Monday, February 23, 2009

Reveille for Radicals

The other day I picked up Saul Alinsky's Reveille for Radicals, and despite the fact that he wrote it in 1949, I have found it extraordinarily relevant. It was reprinted in 1969, in a time of rapid political upheaval, similar to today. However different America is today from 60 or 40 years ago, we are again in a time of crisis and in desperate need of clear voices which inspire us to action.

"...the answer to all of the issues facing us will be found in the masses of the people themselves, and nowhere else."
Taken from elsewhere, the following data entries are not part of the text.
{"compound": "LiYPtGe", "space_group": "F-43m", "method": "HSE06 hybrid DFT", "calculated E_g [eV]": 1.12}
{"compound": "MoO₂", "space_group": "Fm-3m, no. 225", "system": "(110)-oriented surface, 8.7 Å film", "method": "HSE06 hybrid DFT", "remark": "doubtful: two programs disagree under PBEsol", "magnetization M [μ_B/atom]": 0.67}
{"compound": "Co₃Nb₂Ru", "space_group": "P6₃/mmc, no. 194", "method": "r2SCAN meta-GGA", "mean atomic volume [Å³ per atom]": 13.5}
{"compound": "CaFePN", "space_group": "P4/nmm", "system": "(100) surface, 3.6 Å film", "method": "r²SCAN+SOC", "remark": "doubtful: it includes the strain energy of another functional's geometry", "surface energy per unit area [J/m²]": 1.64}
{"compound": "CaClFeO₂", "space_group": "C2/m, no. 12", "method": "r2SCAN meta-GGA", "remark": "not the ground state", "maximum atom-resolved spin moment [μ_B]": 3.925}
{"compound": "Fe3Co2Ni3", "space_group": "P4mm", "method": "r2SCAN meta-GGA", "density of states within about 0.4 eV of the Fermi energy [states/eV per atom]": 0.790, "spin polarization ratio near the Fermi energy [%]": -65.54, "maximum atom-resolved spin moment [μ_B]": 2.856}
{"compound": "Co₄PdSc₅", "space_group": "P4/mmm, no. 123", "system": "(110)-oriented surface, 6.5 Å film", "method": "r2SCAN meta-GGA", "average distance from each atom to its closest neighbor [Å]": 2.628, "distance between the top and bottom atomic planes of the slab [Å]": 4.606, "min. internuclear distance [Å]": 2.509}
{"compound": "GePdZr", "space_group": "Cmc2₁, no. 36", "method": "r2SCAN meta-GGA", "density of states within about 0.4 eV of the Fermi energy [states/eV per atom]": 0.258}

First-principles data

Formula  Space group  Functional  Remark  Result
Ge$_{3}$S$_{4}$Te$_{2}$  P$\bar{3}$m1  HSE06  -  computed band gap 0.0 eV
ScCoNi$_{2}$B$_{2}$  Cccm  MACE-MPA-0 (machine-learned potential)  doubtful: the cell and its end members may not have kept one structure  energy of mixing from ScCo3B2 and ScNi3B2 in the P6/mmm structure -7.895 meV/atom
Computed values

We ran derived from a calculation of effective masses (r2SCAN on HSE06+D3's structure, without spin-orbit coupling) on WMo2Te6 (Cm) and found that its average in-plane hole effective mass (r2SCAN) is 1.18 m_e.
DFT results

With DFT-PBEsol, we obtain for tetragonal HfMn₂Ni₉ (P4/mmm) a DOS within ~0.4 eV of EF of 0.958 states/eV per atom, a spin polarization ratio near the Fermi energy of 18.38 % and a highest spin moment of any atom of 3.142 Bohr magnetons.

Calculations on VSiP (P4/nmm) with r²SCAN yield a bulk modulus of 174 GPa. With r²SCAN, we obtain for NiAuSn2 (P-3m1) a bulk modulus of 110 GPa. Calculations on GdScGe (I4/mmm) with r²SCAN yield a bulk modulus of 75 GPa. Calculations on GdMg2 (Fd-3m) with r²SCAN yield a bulk modulus of 42 GPa. Calculations on Ra2HgAs2 (Ibam) with r2SCAN+rVV10 yield a bulk modulus of 39 GPa. Calculations on Hg2TiSe2 (P-3m1) with r2SCAN+rVV10 yield a bulk modulus of 30 GPa. Calculations on PdB (P6_3/mmc) with r²SCAN yield a bulk modulus of 217 GPa. With r2SCAN+rVV10, we obtain for Li4NCl (R-3m) a bulk modulus of 44 GPa. Calculations on Ga2SO2(SO4)2F2 (P1) with r2SCAN+rVV10 yield a bulk modulus of 35 GPa. With r²SCAN, we obtain for Ti2CuAlB5 (Cmcm) (spin polarization neglected) a bulk modulus of 223 GPa. Calculations on TlP4Cl (P2_1/m) with r2SCAN+rVV10 yield a bulk modulus of 25 GPa. With r²SCAN, we obtain for SrBCBr (Cmce) a bulk modulus of 44 GPa. Calculations on CaZrSiO5 (P-1) with r²SCAN yield a bulk modulus of 116 GPa. Calculations on LaMg2Si2 (P4/mmm) with r²SCAN yield a bulk modulus of 70 GPa. Calculations on ZrV2H2 (I-4) with PBE yield a bulk modulus of 158 GPa. Calculations on LuTaO4 (P2/c) with r²SCAN yield a bulk modulus of 171 GPa. With r²SCAN, we obtain for VCrGaC (P6_3mc) a bulk modulus of 157 GPa. With r2SCAN+rVV10, we obtain for Tl2HgTe2 (Pbam) a bulk modulus of 18 GPa. Calculations on ScV2B4 (Immm) with r²SCAN yield a bulk modulus of 242 GPa. With r2SCAN+rVV10, we obtain for BaNbO2(OH)3 (P1) a bulk modulus of 63 GPa. Calculations on EuRh3B2 (P6/mmm) with r²SCAN yield a bulk modulus of 207 GPa. With r²SCAN, we obtain for full-Heusler Ru2VSi a bulk modulus of 272 GPa. With r²SCAN, we obtain for LaNiPO (P4/nmm) a bulk modulus of 103 GPa. With r2SCAN+rVV10, we obtain for Cs3Au3Bi2 (R-3m) a bulk modulus of 19 GPa. With r²SCAN, we obtain for CoBe5 (F-43m) a bulk modulus of 154 GPa. Calculations on D019 YMg3 with PBE yield a bulk modulus of 40 GPa. With PBE, we obtain for Nb13Sb3 (Fm-3) a bulk modulus of 170 GPa. With r²SCAN, we obtain for Cu2ScSnSe4 (Pm) (spin polarization neglected) a bulk modulus of 66 GPa. With r²SCAN, we obtain for TaW5BeGe (Pmm2) a bulk modulus of 263 GPa. Calculations on GePN3 (P2_1) with r²SCAN yield a bulk modulus of 121 GPa. With r²SCAN, we obtain for KRu2P2 (I4/mmm) a bulk modulus of 55 GPa. With PBE, we obtain for V3S4 (C2/m) a bulk modulus of 98 GPa.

This has always been and will always be true. The top-down systems of power relations that our world operates on today deny the fact that true answers and change come from the bottom up, from those who are most exploited and oppressed. It is from below that mass popular movements are fomented and radical change enacted. Those below have the most interest in change, are the most pissed off and the most disenfranchised. Therefore any group attempting a project of radical community sustainability must necessarily be constituted by and exist within broad popular support bases. It must include all manner of people from all classes, creeds, colors and genders. This means that our little circle of mostly white college age kids must grow to include immigrants, farmers, professors, workers, mothers, the elderly etc. etc.

As it is now most of us rarely come into meaningful contact with anyone outside of our immediate circles of friends, professors, bosses and co-workers. Boone is a very segregated place. Junaluska, a historically black community, is tucked away behind Queen street, and many students have no idea that it exists. Our immigrant/ migrant worker population is practically invisible downtown, many of them living in the trailer parks off of Bamboo St. or by the Loyola St. Community Garden. Just beyond Boone, in the mountain hollers, exists a crushing, pervasive poverty which drives many of the people who live there to endlessly toil in demeaning jobs that barely bring enough money to live a desperate life. And we are heading into times when even those jobs will be even more far and fewer between.

It is necessary for us to educate ourselves on all of the various populations of Boone and the surrounding communitties. Who lives here, what do they do, what do they think about eachother, how do they live? Sure, we can go and research census data and gather all the demographics we want, but we will still be just as far from understanding the diverse and proud communities that comprise Boone. What we need to do is get out and immerse ourselves in these communitites. Not because it is a good organizing strategy but because we have a genuine interest in the lives of our fellow citizens. We must learn to listen, first and foremost. Listen to their daily existence and stories of the past, their visions of the future. We must share time and space and dreams. And then hopefully relationships will emerge. Relationships of trust, mutual understanding and compassion. That is the stuff of a true community, and what makes human existence truly meaningful.